_Task brief_. In your reply, reproduce the lines from the first one below to the line containing "reaction Ru(acac)2(CO)2(g) +", inclusive, exactly as they stand.

Collected data

Computed values

InAl2PAs2 (No. 44) by TPSS (remark: doubtful: it includes the strain energy of another functional's geometry) → E_form -0.42 eV per atom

compound; case; method; remark; result
reaction Ru(acac)2(CO)2(g) + 8/3 SiH2I2(g) → RuSi(s) + SiI4(g) + 2 CH3CHO(g) + 4/3 CH3CCH(g) + 2/3 SiI2(g) + 4 CO(g) + 3 H2(g); acac: acetylacetonate; RPBE//rev-vdW-DF2; this method missed its lab check, putting depositions too far uphill; "electronic energy of reaction 6.16 eV; ΔG_rxn (200 °C, each gas at 1 bar) -0.50 eV; ΔG_rxn (300 °C, each gas at 1 bar) -1.73 eV; ΔG_rxn (400 °C, each gas at 1 bar) -2.95 eV"
amorphous In-Ga-Zn-O (In:Ga:Zn = 1:1:2); Zn atom (bonded to 4 O at 1.92 to 2.04 Å), non-defective cell, melt-quench realization 1; r2SCAN; "such values missed their lab check; a learned potential made the glass"; "⁶⁷Zn NMR quadrupolar coupling parameter C_Q -15.4 MHz; ηQ 0.84"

DFT results

formula  symmetry  theory  magnetic moment per atom [Bohr magnetons per atom]  expt.
LiCoPO₄  No. 122  r2SCAN+U  0.00  LiCoPO4 (olivine, orthorhombic, Pnma): saturation moment per atom = 0.5143 μB (along b, pulsed-field magnetization)
MnFe₂S₄  No. 82  DFT (r2SCAN)  0.71  -
LiBiSe₂  No. 164  HSEsol  0.00  -
cubic perovskite SrTaO₃  -  hybrid DFT (HSE06)  0.00  -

HSE06 run on GaAl2PAs2 (space group #156), Mg incorporated on the Ga sublattice (Mg_Ga) (next to 1 As and 3 P), sublattice concentration 1/8 finished: calculated largest energy gap near the Fermi level = 1.980 eV, calculated energy gap between occupied and unoccupied states = 0.000 eV
r²SCAN+rVV10 run on Si (space group C2/m), Al substituting for Si (site 1 of 4), 3.12% Al finished: calculated largest energy gap near the Fermi level = 0.338 eV, calculated energy gap between occupied and unoccupied states = 0.000 eV [experiment: undoped Si (diamond structure, Fd-3m): band gap = 1.11 eV]
HSE06 run on ordered In0.75Ga0.25P (space group #115) finished: calculated largest energy gap near the Fermi level = 1.542 eV, calculated energy gap between occupied and unoccupied states = 1.542 eV [experiment: In0.75Ga0.25P (P63mc): band gap = 1.6 eV (nanostructure, 10 K, photoluminescence assigned to band-to-band emission)]
HSE06 run on BeCu2I4 (space group I-42m), Zn substituting for Cu, 1 in 10 finished: calculated largest energy gap near the Fermi level = 1.952 eV, calculated energy gap between occupied and unoccupied states = 0.828 eV, total spin magnetic moment of the cell = 1 Bohr magnetons, largest local spin magnetic moment μ_spin = 0.420 Bohr magnetons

Computed values

r2SCAN meta-GGA predicts that SnSi3Ge4 (P-4m2) (+0.8% uniaxial strain along [001]) has a mean atomic volume of 23.1 Å³ per atom. GGA-PBE predicts that ordered Ga0.5Al0.5As0.25P0.75 (Fmm2, No. 42) (uniaxial strain ∥ [010]: +1%) has a mean atomic volume of 21.6 Å³ per atom. r2SCAN meta-GGA gives In5Sn (R32, No. 155) a mean atomic volume of 26.6 Å³ per atom. PET-OMAD-S (machine-learned potential) predicts that ScTaNb2Mn2 (Imm2, No. 44) (at p = 10 GPa) has a mean atomic volume of 15.0 Å³ per atom. MACE-MPA-0 (machine-learned potential) gives ordered In0.75Ga0.25P0.5As0.5 (Cm, No. 8) (uniaxial strain ∥ [010]: -0.5%) a mean atomic volume of 26.6 Å³ per atom. MS2 gives zinc-blende titanium monocarbide a mean atomic volume of 13.1 Å³ per atom. Measurements on TiC (Fm-3m) find a volume of 10.13 Å³/atom (diffraction). GGA-PBE predicts that orthorhombic nickel germanide (Pnma, No. 62) ((010)-plane biaxial strain: +1.6%) has a mean atomic volume of 13.9 Å³ per atom. In the lab, unstrained NiGe (Pnma) shows a volume of 13.40 Å³/atom (diffraction). PET-MAD-S 1.6 (machine-learned potential) gives Zr (Fm-3m) a mean atomic volume of 23.6 Å³ per atom. When Zr (Im-3m) is measured, the volume is 23.72 Å³/atom (diffraction).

1. KSbO3 (potassium metaantimonate) [R-3]: r²SCAN+rVV10 shear elastic modulus 38 GPa, E 99 GPa
2. Fe2La2O7Sr [I4mm]: r²SCAN+U shear elastic modulus 83 GPa, E 212 GPa
3. Rh3Sc [Pm-3m]: DFT-r2SCAN shear elastic modulus 92 GPa, E 240 GPa
4. Nb4Te4V [P2/m]: DFT-r2SCAN shear elastic modulus 32 GPa, E 80 GPa
5. CaO2Sc [R-3m]: DFT-r2SCAN shear elastic modulus 104 GPa, E 255 GPa
6. CuMoO4 (copper molybdate) [Cmcm]: DFT-r2SCAN shear elastic modulus 35 GPa, E 92 GPa
7. FeAlVO5 [C2/c]: r²SCAN+U shear elastic modulus 69 GPa, E 184 GPa
8. HgMgNi2O4 [P-3m1]: r²SCAN+U shear elastic modulus 35 GPa, E 97 GPa
9. α-bismuth ferrite: r²SCAN+U shear elastic modulus 45 GPa, E 119 GPa
10. Sc3Ni20P6 [Fm-3m]: DFT-r2SCAN shear elastic modulus 72 GPa, E 192 GPa
11. CCr3Ge [Cmcm]: DFT-r2SCAN shear elastic modulus 95 GPa, E 232 GPa
12. SnV3 [Pm-3n]: DFT-r2SCAN shear elastic modulus 74 GPa, E 184 GPa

ferroelectric orthorhombic HfO2, biaxially strained by -1.5% in the (001) plane by PBE → direction-averaged hole mass mh (harmonic mean) 2.012 m_0, strain energy per atom 7.715 meV per atom, mean biaxial stress (tension positive) -7.165 GPa
orthorhombic scandium tantalum oxide ScTaO4 [Cmmm] by LDA → direction-averaged hole mass mh (harmonic mean) 2.022 m_0
hexagonal ordered Sn0.5Si0.5C [P6_3mc], ε_[11-20] = -1.5%, uniaxial by LDA → direction-averaged hole mass mh (harmonic mean) 0.515 m_0
monoclinic silver copper oxide AgCu7O4 [C2/m] by PBE → direction-averaged hole mass mh (harmonic mean) 1.765 m_0
monoclinic Ga2Al2SiO8 [Cm], under biaxial strain of +1.5% in the (001) plane, other dimensions fixed by LDA → direction-averaged hole mass mh (harmonic mean) 3.474 m_0
monoclinic TiSi3O8 [C2] by PBEsol (remark: doubtful) → direction-averaged hole mass mh (harmonic mean) 2.773 m_0
trigonal calcium phosphide Ca3P2 [P-3m1] by LDA → direction-averaged hole mass mh (harmonic mean) 0.415 m_0
Ga6InN7 [R-3m] by PBEsol (remark: doubtful) → direction-averaged hole mass mh (harmonic mean) 0.637 m_0
monoclinic ScSbSeTe2 [P2_1/m] by PBE+D3(BJ) → direction-averaged hole mass mh (harmonic mean) 0.366 m_0
orthorhombic ordered W0.75Mo0.25S2 [Imm2] by PBE+D3(BJ) → direction-averaged hole mass mh (harmonic mean) 0.659 m_0
CrPS4 [C2/m], -0.75% biaxial strain in the (001) plane by rev-vdW-DF2 (remark: doubtful) → direction-averaged hole mass mh (harmonic mean) 1.126 m_0
HfTi3O8 [C2/m], +2.25% shear strain between [100] and [010] by optB88-vdW → direction-averaged hole mass mh (harmonic mean) 2.494 m_0, strain energy per atom 1.991 meV per atom, shearing stress 2.550 GPa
formula & space group & case & method & remark & result & expt. \\
\hline
AlIn$_{2}$Sb$_{3}$ & P3m1, trigonal & uniaxially strained by -2% along [11$\bar{2}$0] & DFT-LDA & - & a 4.471 angstrom; unit cell dimension c 10.96 angstrom; D$_{calc}$ 5.522 g/cm^3; mean NN distance 2.696 angstrom; shortest In–X distance (X in the first shell) 2.745 angstrom; maximum first-shell bond length around indium 2.783 angstrom & - \\
Heusler Ni$_{2}$MnSi & - & - & r²SCAN & - & V/N 11 Å^3/atom & - \\
Ga3V3As8 & P-6 & - & SevenNet-0 (machine-learned potential) & - & c$_{44}$ 10.79 GPa & - \\
MoTiSi & P$\bar{6}$2m, hexagonal & - & r²SCAN & - & density of states within about 0.2 eV of the Fermi energy 0.841 states/eV per atom & - \\
Sn$_{2}$GeSeTe$_{2}$ & P3m1, trigonal & - & PBE0@PBE & - & calculated lowest direct band-gap energy E$_{dir}$ 1.124 eV & - \\
La3CeO4 & Amm2 & at 15 GPa & r²SCAN & - & calculated bandgap energy 0.2 eV & - \\
KEuAg2As2 & P-3m1 & - & GGA-PBEsol & - & D$_{calc}$ 6.304 g/cm^3; mean NN distance 2.810 angstrom; a 4.438 angstrom; unit cell dimension c 8.596 angstrom; average distance from the Ag site to its 3 nearest neighbors 2.571 angstrom & - \\
YCuCoP2 & I-4m2 & -4.5% uniaxial strain along [001], other dimensions held & GGA-PBE & - & mean NN distance 2.398 angstrom; shortest Y–X distance (X in the first shell) 2.954 angstrom; maximum first-shell bond length around yttrium 3.010 angstrom & - \\
aluminum nitride & - & lattice fixed to that of GaN & r²SCAN & - & calculated bandgap energy 4.1 eV & unstrained AlN (wurtzite, P63mc): band gap = 5.9 eV (300 K) \\
SnSb2Te4 & - & sheet & HSE & doubtful: the step to a band edge, which was taken from another method's bands, may not hold here & ionization potential (IP) 4.9 eV & - \\
Pb$_{2}$KPF$_{2}$ & P$\bar{6}$m2, hexagonal & at 2 gigapascals & PW91 & - & V/N 22 Å^3/atom & - \\
SnHfS$_{4}$ & Cmmm, orthorhombic & at 3 gigapascals & MACE-MPA-0 (machine-learned potential) & - & V/N 22 Å^3/atom & - \\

_Solution to the problem_.
Computed values

InAl2PAs2 (No. 44) by TPSS (remark: doubtful: it includes the strain energy of another functional's geometry) → E_form -0.42 eV per atom

compound; case; method; remark; result
reaction Ru(acac)2(CO)2(g) + 8/3 SiH2I2(g) → RuSi(s) + SiI4(g) + 2 CH3CHO(g) + 4/3 CH3CCH(g) + 2/3 SiI2(g) + 4 CO(g) + 3 H2(g); acac: acetylacetonate; RPBE//rev-vdW-DF2; this method missed its lab check, putting depositions too far uphill; "electronic energy of reaction 6.16 eV; ΔG_rxn (200 °C, each gas at 1 bar) -0.50 eV; ΔG_rxn (300 °C, each gas at 1 bar) -1.73 eV; ΔG_rxn (400 °C, each gas at 1 bar) -2.95 eV"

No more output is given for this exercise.